Work instruction -
In one to three sentences, explain why, according to the Emily in Paris text below, Emily "should have been enrolled in French 101" once she knew about her stay.

Text passage -

== Segment start ==

It’s time for a confession. I actually liked Emily in Paris on Netflix. The mindless fun formula is pretty obvious from about two minutes into the first episode, and I’m alright with that. T

hat’s not to say there aren’t glaring issues, however, with a majority of the writing. It’s so ridiculously unrealistic.

So ignore the haterade for a minute and just hear me out. There are plenty of reasons why Emily in Paris – regardless of how you are supposed to say it – is difficult to swallow, and borderline dunce cap stupid.

Learn the language, please.

Let’s be real. Emily took the job in Paris, was woefully unprepared in a variety of ways, but knowing nothing but “Au revoir” before boarding the plane is just unacceptable. It’s downright ignorant. The minute she realized she’d be on an extended tour of Paris, working with actual French people in a legit French marketing firm with significant clout and reputation, she should have been enrolled in French 101.

Someone could literally watch a couple of episodes of Pepé Le Pew sexually harassing a fleeing cat and learn more French than Emily managed to absorb before presumptuously jumping on a plane as if merde wasn’t about to hit the proverbial fan. How Rosetta Stone wasn’t inserted for product placement purposes is beyond me.

== Segment end ==

Data shown -
== Segment start ==

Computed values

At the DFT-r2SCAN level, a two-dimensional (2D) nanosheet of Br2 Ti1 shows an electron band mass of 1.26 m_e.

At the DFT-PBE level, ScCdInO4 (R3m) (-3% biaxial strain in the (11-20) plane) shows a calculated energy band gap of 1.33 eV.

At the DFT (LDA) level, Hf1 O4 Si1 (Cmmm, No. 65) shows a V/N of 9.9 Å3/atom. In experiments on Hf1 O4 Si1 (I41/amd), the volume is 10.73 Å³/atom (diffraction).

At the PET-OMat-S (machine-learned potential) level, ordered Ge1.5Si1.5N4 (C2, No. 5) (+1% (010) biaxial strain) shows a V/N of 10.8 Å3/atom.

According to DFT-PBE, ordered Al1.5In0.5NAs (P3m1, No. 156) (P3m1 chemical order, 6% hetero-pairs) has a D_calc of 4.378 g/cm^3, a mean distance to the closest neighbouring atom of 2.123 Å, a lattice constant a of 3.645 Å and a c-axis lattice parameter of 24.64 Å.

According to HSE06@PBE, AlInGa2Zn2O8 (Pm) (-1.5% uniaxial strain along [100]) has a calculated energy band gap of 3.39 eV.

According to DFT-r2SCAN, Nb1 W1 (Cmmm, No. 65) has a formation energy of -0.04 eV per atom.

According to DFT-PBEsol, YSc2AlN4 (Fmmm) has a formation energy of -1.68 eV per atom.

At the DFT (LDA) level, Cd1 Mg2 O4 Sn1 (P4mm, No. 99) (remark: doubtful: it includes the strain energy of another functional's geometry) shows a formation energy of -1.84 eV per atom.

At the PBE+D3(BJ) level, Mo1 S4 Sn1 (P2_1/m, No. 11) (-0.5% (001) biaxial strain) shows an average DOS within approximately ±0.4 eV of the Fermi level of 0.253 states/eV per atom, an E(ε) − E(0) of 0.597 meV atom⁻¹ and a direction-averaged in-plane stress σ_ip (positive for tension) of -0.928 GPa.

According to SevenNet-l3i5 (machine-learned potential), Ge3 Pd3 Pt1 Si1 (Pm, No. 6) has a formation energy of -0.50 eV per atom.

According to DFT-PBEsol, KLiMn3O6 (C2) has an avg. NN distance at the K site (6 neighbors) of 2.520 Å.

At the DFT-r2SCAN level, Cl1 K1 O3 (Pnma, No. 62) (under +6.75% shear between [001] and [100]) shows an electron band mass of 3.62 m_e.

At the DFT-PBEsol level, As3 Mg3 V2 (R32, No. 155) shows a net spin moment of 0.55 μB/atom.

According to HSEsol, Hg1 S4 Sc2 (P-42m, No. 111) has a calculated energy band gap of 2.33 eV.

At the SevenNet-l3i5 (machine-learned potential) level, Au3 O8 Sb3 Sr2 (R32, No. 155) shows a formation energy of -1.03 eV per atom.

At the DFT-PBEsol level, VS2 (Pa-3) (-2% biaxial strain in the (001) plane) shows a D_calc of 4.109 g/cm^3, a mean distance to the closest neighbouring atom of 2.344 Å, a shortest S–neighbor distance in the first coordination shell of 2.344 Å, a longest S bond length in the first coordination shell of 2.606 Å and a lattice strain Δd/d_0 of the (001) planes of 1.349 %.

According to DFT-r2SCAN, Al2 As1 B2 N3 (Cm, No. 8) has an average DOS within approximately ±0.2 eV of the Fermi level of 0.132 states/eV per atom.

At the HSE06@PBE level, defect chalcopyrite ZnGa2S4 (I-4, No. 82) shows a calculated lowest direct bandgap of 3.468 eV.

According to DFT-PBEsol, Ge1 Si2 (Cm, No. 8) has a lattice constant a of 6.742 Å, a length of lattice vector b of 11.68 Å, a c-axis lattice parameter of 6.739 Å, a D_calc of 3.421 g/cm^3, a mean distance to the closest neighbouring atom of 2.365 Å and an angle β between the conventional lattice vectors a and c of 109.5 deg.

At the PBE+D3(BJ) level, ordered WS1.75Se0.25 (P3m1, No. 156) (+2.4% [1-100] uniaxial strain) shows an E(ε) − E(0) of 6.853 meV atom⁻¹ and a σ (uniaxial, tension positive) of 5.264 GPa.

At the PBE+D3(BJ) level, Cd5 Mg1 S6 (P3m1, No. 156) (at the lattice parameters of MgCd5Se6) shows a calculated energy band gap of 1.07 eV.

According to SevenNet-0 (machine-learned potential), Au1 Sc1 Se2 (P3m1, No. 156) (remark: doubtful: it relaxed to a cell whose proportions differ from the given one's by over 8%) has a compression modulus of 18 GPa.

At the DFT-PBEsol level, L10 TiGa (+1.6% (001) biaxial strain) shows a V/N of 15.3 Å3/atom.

== Segment end ==

Result for this exercise -
Emily would be on an extended tour of Paris, working with actual French people in a legit French marketing firm with significant clout and reputation. Yet she knew nothing but "Au revoir" before boarding the plane, which the text calls unacceptable and downright ignorant.